12. Create clear roles
Family businesses often require a management structure, like other businesses. Certain family dynamics can make distinctions between roles less clear, which may lead to confusion over duties and authority. To prevent this, it's often beneficial to create a straightforward hierarchy of positions and responsibilities that operates like any traditional management system. This can help employees understand their roles and complete tasks and ensure that both family and non-family members follow the same rules.
13. Respect departures
Sometimes, a family member may decide to leave the business and look for work elsewhere. This can be challenging, especially if you had plans to pass responsibilities on to them. It's often important to allow your family members the freedom to leave the company and to treat it like a professional resignation. This can help you avoid disputes and ensure you continue to have a healthy relationship with all members of your family.
14. Find independent advice
Since many people have close relationships with their families, they may share many of the same opinions about their business.
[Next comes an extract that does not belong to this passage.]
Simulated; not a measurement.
{"property": "hyperfine couplings of a paramagnetic defect, as ESR and ENDOR would see them", "host": "hafnon, HfSiO₄", "formula": "HfSiO4", "defect": "a vacancy of Hf", "symbol": "v_Hf", "charge": 2, "spin_S": "1", "method": "Every coupling is calculated by DFT, and not measured, in the plane-wave PAW program VASP 6.6.1 (a patched build), with the tensors as in Szász, Hornos, Marsman and Gali (Phys. Rev. B 88, 075202). Each is under its method's name: the screened hybrid HSE06; DD-PBE0, an unscreened hybrid with a share of 1/ε∞ = 0.269 of exact exchange (with ε∞ from r²SCAN in our DFT code); the meta-GGA r²SCAN; or the GGA PBEsol. With less exact exchange a trapped carrier tends to spread further. The cell has 180 sites, on r²SCAN's lattice from our DFT code, with the Γ point alone, a cutoff of 400 eV and the PAW files Hf_sv, O and Si_GW. The starting structure and the spin came from an earlier search over sites, shapes and spins, in r²SCAN and HSE06 in our DFT code. HSE06 relaxed it at that spin, aiming at forces under 0.05 eV/Å. Each method was then made self-consistent at that one structure and spin, from HSE06's orbitals. The contact term includes VASP's perturbative term for the core's polarisation at O, which VASP finds with a GGA's potential in every method. It leaves out the frozen core's polarisation at Hf and Si. No quadrupole coupling is given for Hf, as the field gradient there depends too much on the PAW file or on spin–orbit coupling. No zero-field splitting is given, since this method can't give one for spins on heavier atoms or on separate anions. The calculation is scalar-relativistic, with no spin–orbit coupling, and so has no g shift and no orbital term. It has no vibrations either. Nuclear spins, moments and abundances are from EasySpin's table, after Stone (IAEA INDC(NDS)-0658 and 0650).", "lab_check": "For nuclei other than transition-metal guests' own, the method passed its check against 73 measured couplings of 45 centres: HSE06's median error in a coupling's size was 7%, with 65 within 30%. DD-PBE0's was 7%, r²SCAN's 10% and PBEsol's 19%. HSE06's median error in 16 measured quadrupole couplings' sizes was 7%, and 56 of 69 centres had the point group of their source's model. Signs weren't checked, and many of the measured values were read from abstracts or from others' tables. Another 10 measured centres have no finished calculation.", "known_error": "In tests in HSE06 on a few centres, the largest coupling of the atom with the most spin changed by up to 6% in a cell twice as large (5 centres, in SiC, AlN, Si₃N₄ and HfO₂), by up to 3% with a higher cutoff and finer grids (9 centres), and by under 1% when relaxed further (10). Weaker couplings changed by up to 11%, 6% and 24%. All of those were at the Γ point. In narrower gaps the spin reaches further, and the errors are larger: for Se⁺ in Si, in PBEsol, 512 sites on a mesh changed the nearest Si's coupling by about 20%, and a weaker one by over a factor of two. Each PAW file was tested on a few small radicals or free ions, against all-electron X2C in PySCF in the same functional, with the coupling's operator by our own code. Each isotope below has VASP's error in a for the worst test with s-like spin, and for the worst with pure p or d spin, whose a comes from polarisation alone, where there was such a test. Those errors are percentages of the all-electron HSE06 value, and a positive one lies on the side away from zero. With p or d spin, much of r²SCAN's and PBEsol's difference from HSE06 in a is this error in the core's treatment, so b and the atoms' spins compare the functionals more fairly. The field gradients weren't tested in that way. Searching 61 defects again, with three times the random moves, found a lower state at 7 of their 183 stable charges (4%).", "definitions": "Couplings are for H = S·A·I, with the state's whole spin S, and include the sign of the isotope's magnetic moment. The isotropic part a is the contact term. The axial part b is half of the dipolar principal value of largest size, so an axial tensor has a + 2b along its axis and a − b across it. At g = 2, 28.0 MHz splits a line by 1 mT. Vzz is the electric field gradient's principal value of largest size, and η is |Vxx − Vyy|/|Vzz|. In the methods other than HSE06, b and Vzz are from the principal values whose axes lie nearest to HSE06's. An atom's spin is the net spin, in electrons, of all the space that is nearer to it than to any other atom, so a vacancy's is shared among its neighbours. The parts by angular momentum are those within its PAW sphere, which misses much of a diffuse orbital and can take in some of a neighbour's. Places are in Å from the defect's middle. They and the axes are in the Cartesian frame of the primitive cell below. A small v is a vacancy.", "notes": ["The search left doubts about this state, such as whether the rearranged host holds its carrier as much as the defect does, or whether it's the lowest."], "structure_in_HSE06": {"in_words": "An 8-fold site of Hf is empty. Of the host's other atoms, these have drawn together: O–O from 2.83 to 1.46 Å and O–O from 2.83 to 1.46 Å. Of the host's other atoms, these have drawn apart: O–Hf from 2.26 to 3.22 Å.", "atoms_as_element_x_y_z_spin": ["O 1.53 0.45 1.00 0.01", "O -0.45 -1.55 -1.01 0.01", "O -0.10 2.08 -0.43 0.88", "O -2.09 0.10 0.43 0.88", "O 0.59 1.07 1.91 0.00", "O -1.07 -0.60 -1.92 0.00", "O 1.41 0.08 -2.03 0.01", "O -0.08 -1.42 2.03 0.01"]}, "spin_on_all_atoms_by_element": {"HSE06": {"Hf": -0.02, "O": 2.03, "Si": -0.01}, "DD-PBE0": {"Hf": -0.02, "O": 2.03, "Si": -0.01}, "r²SCAN": {"Hf": -0.02, "O": 2.04, "Si": -0.02}, "PBEsol": {"Hf": -0.02, "O": 2.04, "Si": -0.01}}, "isotopes": {"¹⁷O": {"I": "5/2", "γ/2π_MHz/T": -5.774, "Q_barn": -0.0256, "natural_abundance_percent": 0.038, "tests_on_radicals": {"with s-like spin": {"all_electron_a_in_HSE06_MHz": -275, "VASP's_error_percent": {"HSE06": 3, "r²SCAN": 15, "PBEsol": 6}}, "with pure p spin": {"all_electron_a_in_HSE06_MHz": -58.8, "VASP's_error_percent": {"HSE06": 5, "r²SCAN": 69, "PBEsol": 19}}, "VASP's_error_in_b_in_HSE06_percent": 2}}, "²⁹Si": {"I": "1/2", "γ/2π_MHz/T": -8.465, "natural_abundance_percent": 4.6832, "tests_on_radicals": {"with s-like spin": {"all_electron_a_in_HSE06_MHz": -416, "VASP's_error_percent": {"HSE06": 1, "r²SCAN": -5, "PBEsol": 2}}, "with pure p spin": {"all_electron_a_in_HSE06_MHz": -145, "VASP's_error_percent": {"HSE06": 3, "r²SCAN": -15, "PBEsol": 8}}, "VASP's_error_in_b_in_HSE06_percent": -1}}, "¹⁷⁷Hf": {"I": "7/2", "γ/2π_MHz/T": 1.728, "Q_barn": 3.37, "natural_abundance_percent": 18.6, "tests_on_radicals": {"with pure d spin": "none", "with s-like spin": {"all_electron_a_in_HSE06_MHz": 511, "VASP's_error_percent": {"HSE06": 10, "r²SCAN": 10, "PBEsol": 12}}, "VASP's_error_in_b_in_HSE06_percent": -7}}}, "about_the_shells": "No symmetry was imposed on the runs. The approximate point group has those of the crystal's operations that keep the nearby atoms within 0.07 Å (0.2 Å in a flexible network, if its bonds match), and the main spins and their couplings within 15%, in HSE06 or on a mesh if one was run. Spins and tensors are averaged over it, since the supercell and its k-point often have less symmetry than the defect. Where they split like nuclei by more than that, the group found is too low. A shell is the nuclei of one element that lie about as far from the defect's middle and whose principal values match within about 5% of the largest, by symmetry or by chance. Its values are their mean, and its place, neighbours and axis are those of one of them. Only the defect's own atoms, those with the most spin and the most strongly coupled are given, and none that lies nearly as close to the defect's image in the next cell. The values are for one frozen structure, whose spin can be gathered on fewer atoms than ESR finds. A real centre that hops or tunnels between like distortions shows their average, and one on another of the host's sites may differ.", "approximate_point_group": "C2", "shells": [{"nucleus": "¹⁷O", "count": 2, "role": "the one with the most spin in HSE06", "place_Å": "-2.09 0.10 0.43", "neighbours": "1 Si at 1.70 Å and 1 Hf at 2.34 Å", "spin_on_each_atom": {"HSE06": 0.876, "DD-PBE0": 0.885, "r²SCAN": 0.806, "PBEsol": 0.647}, "spin_in_its_sphere_in_HSE06": {"s": 0.012, "p": 0.697}, "isotropic_a_MHz": {"HSE06": -21.9, "DD-PBE0": -22.7, "r²SCAN": -45.9, "PBEsol": -10.1}, "core's_part_of_a_in_HSE06_MHz": 55.0, "axial_b_MHz": {"HSE06": -65.2, "DD-PBE0": -65.8, "r²SCAN": -60.7, "PBEsol": -47.2}, "principal_values_in_HSE06_MHz": [-152, 43.8, 42.7], "axis_of_b_in_HSE06": "-0.28 0.95 -0.13", "quadrupole_coupling_eQVzz/h_MHz": {"HSE06": -14.4, "DD-PBE0": -14.6, "r²SCAN": -13.0, "PBEsol": -9.4}, "η_in_HSE06": 0.34}, {"nucleus": "²⁹Si", "count": 2, "place_Å": "-3.38 0.00 1.53", "from_the_nearest_atom_with_the_most_spin_Å": 1.7, "neighbours": "4 O at 1.60 to 1.70 Å", "spin_on_each_atom": {"HSE06": -0.005, "DD-PBE0": -0.005, "r²SCAN": -0.009, "PBEsol": -0.006}, "spin_in_its_sphere_in_HSE06": {"s": -0.004, "p": -0.009, "d": 0.002}, "isotropic_a_MHz": {"HSE06": 15.8, "DD-PBE0": 15.9, "r²SCAN": 16.5, "PBEsol": 14.2}, "axial_b_MHz": {"HSE06": -0.57, "DD-PBE0": -0.56, "r²SCAN": -0.48, "PBEsol": -0.41}, "principal_values_in_HSE06_MHz": [16.7, 16.1, 14.7], "axis_of_b_in_HSE06": "-0.60 -0.21 0.77"}, {"nucleus": "¹⁷O", "count": 2, "place_Å": "-3.23 1.99 -1.04", "from_the_nearest_atom_with_the_most_spin_Å": 2.65, "neighbours": "1 Si at 1.63 Å and 2 Hf at 2.12 to 2.33 Å", "spin_on_each_atom": {"HSE06": 0.045, "DD-PBE0": 0.043, "r²SCAN": 0.058, "PBEsol": 0.068}, "spin_in_its_sphere_in_HSE06": {"s": 0.001, "p": 0.041}, "isotropic_a_MHz": {"HSE06": -4.6, "DD-PBE0": -4.69, "r²SCAN": -5.73, "PBEsol": -2.91}, "core's_part_of_a_in_HSE06_MHz": 3.36, "axial_b_MHz": {"HSE06": -4.09, "DD-PBE0": -3.91, "r²SCAN": -5.11, "PBEsol": -5.6}, "principal_values_in_HSE06_MHz": [-12.8, -0.82, -0.21], "axis_of_b_in_HSE06": "0.61 -0.59 0.53", "quadrupole_coupling_eQVzz/h_MHz": {"HSE06": 2.86, "DD-PBE0": 2.84, "r²SCAN": 2.69, "PBEsol": 2.66}, "η_in_HSE06": 0.85}, {"nucleus": "¹⁷⁷Hf", "count": 2, "place_Å": "0.06 3.36 1.53", "from_the_nearest_atom_with_the_most_spin_Å": 2.34, "neighbours": "8 O at 2.04 to 2.39 Å", "spin_on_each_atom": {"HSE06": -0.01, "DD-PBE0": -0.01, "r²SCAN": -0.01, "PBEsol": -0.009}, "spin_in_its_sphere_in_HSE06": {"p": -0.001, "d": -0.009}, "isotropic_a_MHz": {"HSE06": -6.33, "DD-PBE0": -6.33, "r²SCAN": -6.26, "PBEsol": -5.18}, "axial_b_MHz": {"HSE06": -0.27, "DD-PBE0": -0.27, "r²SCAN": -0.29, "PBEsol": -0.27}, "principal_values_in_HSE06_MHz": [-6.87, -6.15, -5.98], "axis_of_b_in_HSE06": "0.27 0.58 0.77"}, {"nucleus": "¹⁷O", "count": 2, "place_Å": "1.23 3.27 -2.55", "from_the_nearest_atom_with_the_most_spin_Å": 2.78, "neighbours": "1 Si at 1.60 Å and 2 Hf at 2.14 to 2.29 Å", "spin_on_each_atom": {"HSE06": 0.022, "DD-PBE0": 0.021, "r²SCAN": 0.034, "PBEsol": 0.046}, "spin_in_its_sphere_in_HSE06": {"p": 0.021}, "isotropic_a_MHz": {"HSE06": -0.73, "DD-PBE0": -0.77, "r²SCAN": -1.59, "PBEsol": -0.58}, "core's_part_of_a_in_HSE06_MHz": 1.73, "axial_b_MHz": {"HSE06": -2.23, "DD-PBE0": -2.11, "r²SCAN": -3.1, "PBEsol": -3.82}, "principal_values_in_HSE06_MHz": [-5.19, 1.54, 1.45], "axis_of_b_in_HSE06": "0.09 0.74 -0.66", "quadrupole_coupling_eQVzz/h_MHz": {"HSE06": -2.89, "DD-PBE0": -2.91, "r²SCAN": -2.57, "PBEsol": -2.22}, "η_in_HSE06": 0.8}, {"nucleus": "²⁹Si", "count": 1, "place_Å": "-3.26 3.24 0.01", "from_the_nearest_atom_with_the_most_spin_Å": 3.38, "neighbours": "4 O at 1.62 to 1.63 Å", "spin_on_each_atom": {"HSE06": -0.001, "DD-PBE0": -0.001, "r²SCAN": -0.001, "PBEsol": 0.0}, "spin_in_its_sphere_in_HSE06": {"p": -0.001, "d": 0.001}, "isotropic_a_MHz": {"HSE06": 1.66, "DD-PBE0": 1.6, "r²SCAN": 2.29, "PBEsol": 2.26}, "axial_b_MHz": {"HSE06": -0.29, "DD-PBE0": -0.3, "r²SCAN": -0.28, "PBEsol": -0.23}, "principal_values_in_HSE06_MHz": [2.01, 1.91, 1.08], "axis_of_b_in_HSE06": "0.71 -0.71 0.00"}, {"nucleus": "¹⁷⁷Hf", "count": 2, "place_Å": "-0.01 3.27 -4.48", "from_the_nearest_atom_with_the_most_spin_Å": 4.23, "neighbours": "8 O at 2.11 to 2.29 Å", "spin_on_each_atom": {"HSE06": 0.0, "DD-PBE0": 0.0, "r²SCAN": 0.0, "PBEsol": 0.0}, "isotropic_a_MHz": {"HSE06": -0.61, "DD-PBE0": -0.59, "r²SCAN": -0.67, "PBEsol": -0.79}, "axial_b_MHz": {"HSE06": 0.06, "DD-PBE0": 0.06, "r²SCAN": 0.07, "PBEsol": 0.09}, "principal_values_in_HSE06_MHz": [-0.7, -0.64, -0.48], "axis_of_b_in_HSE06": "0.99 0.04 -0.15"}, {"nucleus": "²⁹Si", "count": 2, "place_Å": "0.17 -0.08 -2.99", "from_the_nearest_atom_with_the_most_spin_Å": 3.37, "neighbours": "4 O at 1.57 to 1.72 Å", "spin_on_each_atom": {"HSE06": 0.0, "DD-PBE0": 0.0, "r²SCAN": 0.0, "PBEsol": -0.001}, "isotropic_a_MHz": {"HSE06": 0.35, "DD-PBE0": 0.32, "r²SCAN": 0.59, "PBEsol": 0.73}, "axial_b_MHz": {"HSE06": -0.21, "DD-PBE0": -0.21, "r²SCAN": -0.19, "PBEsol": -0.14}, "principal_values_in_HSE06_MHz": [0.6, 0.52, -0.08], "axis_of_b_in_HSE06": "-0.23 0.50 0.83"}], "agreement_between_methods": {"about": "Each is against HSE06. The overlap is 1 − Σ|s − s′|/Σ(|s| + |s′|) over all atoms, and is 1 where their spins are the same. The counts and the mean are over the shells above that have a principal value of 5 MHz or more in HSE06, and the mean is of the changes' sizes. DD-PBE0 has nearly HSE06's share of exact exchange in this host, so their agreement is little test.", "DD-PBE0": {"overlap_of_the_atoms'_spins": 0.99, "shells_with_the_same_sign_of_a": "5 of 5", "same_strongest_shell": true, "mean_change_in_the_largest_principal_value_percent": 1}, "r²SCAN": {"overlap_of_the_atoms'_spins": 0.93, "shells_with_the_same_sign_of_a": "5 of 5", "same_strongest_shell": true, "mean_change_in_the_largest_principal_value_percent": 18}, "PBEsol": {"overlap_of_the_atoms'_spins": 0.78, "shells_with_the_same_sign_of_a": "5 of 5", "same_strongest_shell": true, "mean_change_in_the_largest_principal_value_percent": 26}}, "host_crystal": {"space_group": "I4_1/amd", "primitive_cell_Å": ["3.2906 3.2906 2.9854", "-3.2906 -3.2906 2.9854", "3.2906 -3.2906 -2.9854"], "supercell_matrix": [[3, 1, 1], [-1, 0, 2], [-2, -3, -2]], "nearest_image_Å": 13.7}, "run_times": ["a rough start in PBEsol or PBEsol+U, an HSE06 relaxation, and the couplings in HSE06 and then in the three other methods, in VASP (179 atoms): 14,063 s on 16 vCPUs (AMD EPYC)."]}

This can sometimes prevent them from recognizing weaknesses in their operations or pursuing change. In these cases, it's beneficial to look for advice from an independent professional outside the family. These individuals may help you improve your business model, invest in new technologies or identify new opportunities for growth.
15. Find time away from family
People who work in family businesses often spend much of their time around their family members. This may lead to increased tension, which can create obstacles for the business in the long term. To avoid this, consider setting aside time to spend with friends.
16. Understand changing dynamics
If you work with your children or younger family members, their roles may change. For example, they may become eligible for leadership positions or higher-paying roles. Make sure you provide opportunities for growth and treat them like regular employees. This can help ensure they stay with the company for many years.